What needs to be done: Write out the stretch of lines below that begins at the line with "Mg 0.031 -6.545 -2.252" and ends at the line with "Mg 2.19 -4.394 -5.598", including both, exactly as given and nothing more.

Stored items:

Relaxed structures: Mg5Zn3

In Mg5Zn3, one Zn atom in 12 (next to 8 Mg and 4 Zn) was replaced by Ga, Sn or Au. All runs used one cell of 32 atoms, in which the atoms and the lattice relaxed.

Mg5Zn3 (C2/m), relaxed in PBEsol:
{"group": "C2/m", "cell": {"a": 6.183, "b": 6.162, "c": 8.372, "beta": 111.65}, "sites": [["Mg", "2a", 0, 0, 0], ["Mg", "8j", 0.1148, 0.2502, 0.7298], ["Zn", "2b", 0, 0.5, 0], ["Zn", "4i", 0.2474, 0, 0.4962]]}

Mg5Zn3 (C2/m), relaxed in r2SCAN:
{"group": "C2/m", "cell": {"a": 6.199, "b": 6.193, "c": 8.348, "beta": 111.67}, "sites": [["Mg", "2a", 0, 0, 0], ["Mg", "8j", 0.1147, 0.2502, 0.7297], ["Zn", "2b", 0, 0.5, 0], ["Zn", "4i", 0.2469, 0, 0.4956]]}

Mg5Zn3 (C2/m), relaxed in HSE06:
{"group": "C2/m", "cell": {"a": 6.271, "b": 6.246, "c": 8.478, "beta": 111.59}, "sites": [["Mg", "2a", 0, 0, 0], ["Mg", "8j", 0.1154, 0.2502, 0.7314], ["Zn", "2b", 0, 0.5, 0], ["Zn", "4i", 0.2474, 0, 0.4963]]}

Ga substituting for Zn (next to 8 Mg and 4 Zn) in Mg5Zn3 (C2/m), 1 in 12, relaxed in PBEsol:
32
Lattice="-2.1831 -2.1831 -7.7757 8.7532 0.0187 -0.011 -0.0187 -8.7532 0.011" pbc="T T T"
Zn 4.368 -8.731 -7.773
Mg 2.177 -6.558 -7.77
Zn 0.004 -4.367 -7.773
Zn 4.374 -4.361 -7.777
Mg 2.177 -8.739 -5.67
Mg 6.554 -8.721 -5.687
Mg -0.004 -6.557 -5.67
Mg 4.366 -6.551 -5.683
Mg 2.183 -4.369 -5.683
Mg 6.564 -4.369 -5.705
Mg 0.013 -2.18 -5.687
Mg 4.365 -2.17 -5.705
Zn 4.357 -8.733 -3.856
Zn 2.178 -6.557 -3.917
Zn 6.552 -6.543 -3.92
Zn 0.002 -4.377 -3.856
Zn 4.368 -4.366 -3.866
Zn 2.192 -2.183 -3.92
Ga 6.558 -2.176 -3.916
Zn -0.002 -8.737 -3.849
Mg 2.176 -8.739 -2.096
Mg 6.548 -8.721 -2.082
Mg -0.005 -6.558 -2.096
Mg 4.359 -6.551 -2.1
Mg 2.183 -4.376 -2.1
Mg 6.556 -4.374 -2.081
Mg 0.014 -2.186 -2.082
Mg 4.36 -2.178 -2.081
Mg -0.011 -8.745 0.007
Mg 4.35 -8.737 0.002
Zn 2.176 -6.558 0.002
Mg -0.003 -4.385 0.002

Ga substituting for Zn (next to 8 Mg and 4 Zn) in Mg5Zn3 (C2/m), 1 in 12, relaxed in r2SCAN:
32
Lattice="-2.2009 -2.2009 -7.7377 8.7952 0.0245 -0.0043 -0.0245 -8.7952 0.0043" pbc="T T T"
Zn 4.379 -8.777 -7.735
Mg 2.184 -6.587 -7.735
Zn -0.006 -4.392 -7.735
Zn 4.387 -4.384 -7.733
Mg 6.576 -8.762 -5.656
Mg 6.588 -4.39 -5.664
Mg 0.009 -2.194 -5.656
Mg 4.38 -2.183 -5.664
Mg 2.178 -8.784 -5.65
Mg -0.013 -6.593 -5.65
Mg 4.379 -6.583 -5.649
Mg 2.188 -4.391 -5.649
Zn 2.177 -6.594 -3.901
Zn 6.579 -6.576 -3.904
Zn 2.195 -2.192 -3.904
Ga 6.586 -2.185 -3.901
Zn -0.003 -8.774 -3.833
Zn 4.363 -8.769 -3.833
Zn 0.002 -4.408 -3.833
Zn 4.381 -4.39 -3.838
Mg 2.177 -8.784 -2.085
Mg 6.573 -8.763 -2.084
Mg -0.013 -6.593 -2.085
Mg 4.376 -6.582 -2.089
Mg 2.189 -4.395 -2.089
Mg 6.583 -4.391 -2.079
Mg 0.008 -2.197 -2.084
Mg 4.379 -2.187 -2.079
Mg -0.023 -8.794 0.002
Mg 4.371 -8.782 -0.002
Zn 2.181 -6.59 -0.001
Mg -0.012 -4.399 -0.002

Ga substituting for Zn (next to 8 Mg and 4 Zn) in Mg5Zn3 (C2/m), 1 in 12, relaxed in HSE06:
32
Lattice="-2.2072 -2.2072 -7.8874 8.8612 0.0264 -0.0165 -0.0264 -8.8612 0.0165" pbc="T T T"
Zn 4.419 -8.831 -7.885
Mg 2.212 -6.622 -7.887
Zn 0.004 -4.415 -7.885
Zn 4.43 -4.405 -7.889
Mg 2.2 -8.839 -5.773
Mg 6.63 -8.823 -5.782
Mg -0.004 -6.635 -5.773
Mg 4.416 -6.625 -5.775
Mg 2.21 -4.419 -5.775
Mg 6.644 -4.411 -5.791
Mg 0.012 -2.205 -5.782
Mg 4.424 -2.19 -5.791
Zn 2.198 -6.637 -3.964
Zn 6.634 -6.617 -3.976
Zn 2.217 -2.201 -3.976
Ga 6.643 -2.192 -3.983
Zn 0.001 -8.833 -3.905
Zn 4.395 -8.827 -3.912
Zn 0.008 -4.44 -3.912
Zn 4.414 -4.421 -3.92
Mg 2.196 -8.845 -2.099
Mg 6.623 -8.829 -2.112
Mg -0.01 -6.639 -2.099
Mg 4.41 -6.629 -2.108
Mg 2.206 -4.425 -2.108
Mg 6.636 -4.412 -2.113
Mg 0.006 -2.212 -2.112
Mg 4.422 -2.199 -2.113
Zn 2.197 -6.637 0.006
Mg 8.846 -4.404 -0.01
Mg -0.002 -0.002 -0.004
Mg 4.431 0.011 -0.01

Sn substituting for Zn (next to 8 Mg and 4 Zn) in Mg5Zn3 (C2/m), 1 in 12, relaxed in PBEsol:
32
Lattice="-2.1819 -2.1819 -7.9056 8.7591 0.0064 -0.0105 -0.0064 -8.7591 0.0105" pbc="T T T"
Zn 4.382 -8.742 -7.878
Mg 2.129 -6.624 -7.87
Zn 0.011 -4.371 -7.878
Zn 4.376 -4.377 -7.909
Mg 6.578 -4.421 -5.902
Mg 4.332 -2.175 -5.902
Mg 6.574 -8.694 -5.82
Mg 4.38 -6.566 -5.826
Mg 2.187 -4.372 -5.826
Mg 0.058 -2.178 -5.82
Mg 2.186 -8.751 -5.709
Mg 0.002 -6.567 -5.709
Zn 2.229 -6.524 -4.007
Zn 6.527 -6.538 -3.979
Zn 4.364 -4.389 -3.955
Zn 2.215 -2.225 -3.979
Zn -0.019 -8.772 -3.898
Zn 4.397 -8.737 -3.928
Zn 0.015 -4.356 -3.928
Sn 6.552 -2.201 -3.948
Mg 2.195 -8.732 -2.194
Mg 0.021 -6.557 -2.194
Mg 4.355 -6.553 -2.15
Mg 2.2 -4.398 -2.15
Mg 6.561 -8.672 -2.021
Mg 6.556 -4.448 -2.011
Mg 0.08 -2.192 -2.021
Mg 4.305 -2.197 -2.011
Mg 0.06 -8.693 -0.011
Mg 4.31 -8.691 -0.015
Zn 2.189 -6.564 -0.001
Mg 0.061 -4.442 -0.015

Sn substituting for Zn (next to 8 Mg and 4 Zn) in Mg5Zn3 (C2/m), 1 in 12, relaxed in r2SCAN:
32
Lattice="-2.1887 -2.1887 -7.9427 8.7607 0.0205 -0.0073 -0.0205 -8.7607 0.0073" pbc="T T T"
Zn 4.368 -8.741 -7.916
Mg 2.112 -6.628 -7.903
Zn -0.001 -4.372 -7.916
Zn 4.368 -4.372 -7.939
Mg 4.372 -6.562 -5.863
Mg 2.178 -4.369 -5.863
Mg 6.57 -4.411 -5.925
Mg 4.33 -2.17 -5.925
Mg 6.562 -8.691 -5.849
Mg 0.049 -2.178 -5.849
Mg 2.169 -8.753 -5.727
Mg -0.013 -6.571 -5.727
Zn 2.226 -6.514 -4.033
Zn 6.508 -6.539 -4.001
Zn 4.347 -4.394 -3.973
Zn 2.201 -2.232 -4.001
Sn 6.55 -2.19 -3.966
Zn -0.036 -8.777 -3.911
Zn 4.386 -8.719 -3.944
Zn 0.021 -4.354 -3.944
Mg 2.183 -8.732 -2.213
Mg 0.008 -6.558 -2.213
Mg 4.346 -6.546 -2.155
Mg 2.194 -4.395 -2.155
Mg 6.547 -8.669 -2.028
Mg 6.547 -4.437 -2.022
Mg 0.071 -2.194 -2.028
Mg 4.303 -2.194 -2.022
Mg 0.048 -8.692 -0.022
Mg 4.297 -8.685 -0.017
Zn 2.179 -6.561 -0.001
Mg 0.055 -4.444 -0.017

Sn substituting for Zn (next to 8 Mg and 4 Zn) in Mg5Zn3 (C2/m), 1 in 12, relaxed in HSE06:
32
Lattice="-2.1807 -2.1807 -8.286 8.7232 -0.0362 0.0094 0.0362 -8.7232 -0.0094" pbc="T T T"
Zn 4.399 -8.758 -8.266
Mg 2.178 -6.581 -8.265
Zn 0.002 -4.36 -8.266
Zn 4.378 -4.381 -8.273
Mg 6.571 -8.711 -6.122
Mg 4.38 -6.564 -6.084
Mg 2.196 -4.38 -6.084
Mg 6.554 -4.44 -6.137
Mg 0.048 -2.188 -6.122
Mg 4.319 -2.206 -6.137
Mg 2.214 -8.738 -6.045
Mg 0.022 -6.546 -6.045
Zn 6.544 -6.568 -4.16
Zn 2.216 -6.543 -4.174
Zn 2.191 -2.216 -4.16
Zn 0.05 -8.71 -4.129
Zn 4.382 -8.715 -4.124
Zn 0.045 -4.377 -4.124
Zn 4.346 -4.413 -4.118
Sn 6.539 -2.221 -4.148
Mg 2.215 -8.729 -2.252
Mg 0.031 -6.545 -2.252
Mg 6.576 -8.701 -2.155
Mg 4.375 -6.56 -2.22
Mg 2.2 -4.385 -2.22
Mg 0.058 -2.184 -2.155
Mg 6.557 -4.445 -2.136
Mg 4.314 -2.203 -2.136
Mg 0.053 -8.707 -0.025
Mg 4.38 -8.72 -0.022
Zn 2.204 -6.556 -0.012
Mg 0.039 -4.38 -0.022

Au substituting for Zn (next to 8 Mg and 4 Zn) in Mg5Zn3 (C2/m), 1 in 12, relaxed in PBEsol:
32
Lattice="-2.2033 -2.2033 -7.6959 8.7797 0.0048 0.0085 -0.0048 -8.7797 -0.0085" pbc="T T T"
Zn -0.015 -8.79 -7.696
Mg 6.542 -6.558 -7.691
Zn 4.382 -4.393 -7.669
Mg 2.217 -2.233 -7.691
Mg 6.546 -2.229 -7.682
Mg 2.189 -8.782 -5.654
Mg -0.007 -6.586 -5.654
Mg 6.574 -8.777 -5.613
Mg 4.38 -6.585 -5.598
Mg 2.19 -4.394 -5.598
Mg 6.576 -4.393 -5.568
Mg -0.002 -2.201 -5.613
Mg 4.382 -2.199 -5.568
Zn 2.172 -6.603 -3.857
Zn 6.589 -6.594 -3.872
Zn 2.181 -2.186 -3.872
Au 6.59 -2.185 -3.919
Zn 0.035 -8.74 -3.835
Zn 4.341 -8.743 -3.818
Zn 0.032 -4.433 -3.818
Zn 4.348 -4.427 -3.799
Mg 6.58 -8.801 -2.129
Mg 4.396 -6.589 -2.052
Mg 2.185 -4.379 -2.052
Mg 6.583 -4.366 -2.127
Mg -0.026 -2.194 -2.129
Mg 4.409 -2.192 -2.127
Mg 2.183 -8.795 -2.048
Mg -0.02 -6.592 -2.048
Zn 6.582 -6.582 0
Mg 4.42 -4.355 -0.019
Zn 2.193 -2.193 0

Au substituting for Zn (next to 8 Mg and 4 Zn) in Mg5Zn3 (C2/m), 1 in 12, relaxed in r2SCAN:
32
Lattice="-2.21 -2.21 -7.6832 8.8104 0.0027 0.0079 -0.0027 -8.8104 -0.0079" pbc="T T T"
Zn -0.012 -8.82 -7.682
Mg 6.564 -6.58 -7.678
Zn 4.399 -4.409 -7.656
Mg 2.228 -2.244 -7.678
Mg 6.568 -2.24 -7.668
Mg 2.199 -8.813 -5.645
Mg 6.599 -8.809 -5.603
Mg -0.005 -6.609 -5.645
Mg 4.397 -6.608 -5.587
Mg 2.2 -4.411 -5.587
Mg 6.599 -4.41 -5.555
Mg -0.001 -2.209 -5.603
Mg 4.398 -2.209 -5.555
Zn 2.182 -6.626 -3.851
Zn 6.614 -6.619 -3.868
Zn 2.188 -2.194 -3.868
Au 6.614 -2.193 -3.92
Zn 0.04 -8.767 -3.826
Zn 4.356 -8.771 -3.808
Zn 0.036 -4.452 -3.808
Zn 4.361 -4.447 -3.789
Mg 6.607 -8.834 -2.128
Mg 6.608 -4.381 -2.128
Mg -0.026 -2.201 -2.128
Mg 4.426 -2.2 -2.128
Mg 2.192 -8.826 -2.043
Mg -0.019 -6.615 -2.043
Mg 4.414 -6.614 -2.047
Mg 2.194 -4.393 -2.047
Zn 6.607 -6.607 -0.002
Mg 4.438 -4.369 -0.021
Zn 2.201 -2.201 -0.002

Au substituting for Zn (next to 8 Mg and 4 Zn) in Mg5Zn3 (C2/m), 1 in 12, relaxed in HSE06:
32
Lattice="-2.2378 -2.2378 -7.7829 8.9012 0.0105 0.0115 -0.0105 -8.9012 -0.0115" pbc="T T T"
Zn -0.027 -8.917 -7.783
Mg 6.617 -6.638 -7.774
Zn 4.44 -4.45 -7.753
Mg 2.252 -2.274 -7.774
Mg 6.622 -2.268 -7.766
Mg 2.213 -8.903 -5.74
Mg 6.655 -8.903 -5.678
Mg -0.013 -6.678 -5.74
Mg 4.436 -6.673 -5.668
Mg 2.218 -4.455 -5.668
Mg -0.012 -2.235 -5.678
Mg 6.661 -4.444 -5.62
Mg 4.446 -2.23 -5.62
Au 6.68 -2.21 -3.969
Zn 0.036 -8.855 -3.887
Zn 4.385 -8.855 -3.863
Zn 2.195 -6.696 -3.894
Zn 6.678 -6.684 -3.913
Zn 0.036 -4.506 -3.863
Zn 2.207 -2.213 -3.913
Zn 4.396 -4.495 -3.837
Mg 6.666 -8.93 -2.162
Mg 6.673 -4.412 -2.158
Mg -0.04 -2.225 -2.162
Mg 4.479 -2.218 -2.158
Mg 2.205 -8.92 -2.054
Mg -0.029 -6.686 -2.054
Mg 4.456 -6.681 -2.056
Mg 2.21 -4.435 -2.056
Zn 6.671 -6.671 0
Mg 4.488 -4.403 -0.025
Zn 2.22 -2.22 0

Output for this task:
Mg 0.031 -6.545 -2.252
Mg 6.576 -8.701 -2.155
Mg 4.375 -6.56 -2.22
Mg 2.2 -4.385 -2.22
Mg 0.058 -2.184 -2.155
Mg 6.557 -4.445 -2.136
Mg 4.314 -2.203 -2.136
Mg 0.053 -8.707 -0.025
Mg 4.38 -8.72 -0.022
Zn 2.204 -6.556 -0.012
Mg 0.039 -4.38 -0.022

Au substituting for Zn (next to 8 Mg and 4 Zn) in Mg5Zn3 (C2/m), 1 in 12, relaxed in PBEsol:
32
Lattice="-2.2033 -2.2033 -7.6959 8.7797 0.0048 0.0085 -0.0048 -8.7797 -0.0085" pbc="T T T"
Zn -0.015 -8.79 -7.696
Mg 6.542 -6.558 -7.691
Zn 4.382 -4.393 -7.669
Mg 2.217 -2.233 -7.691
Mg 6.546 -2.229 -7.682
Mg 2.189 -8.782 -5.654
Mg -0.007 -6.586 -5.654
Mg 6.574 -8.777 -5.613
Mg 4.38 -6.585 -5.598
Mg 2.19 -4.394 -5.598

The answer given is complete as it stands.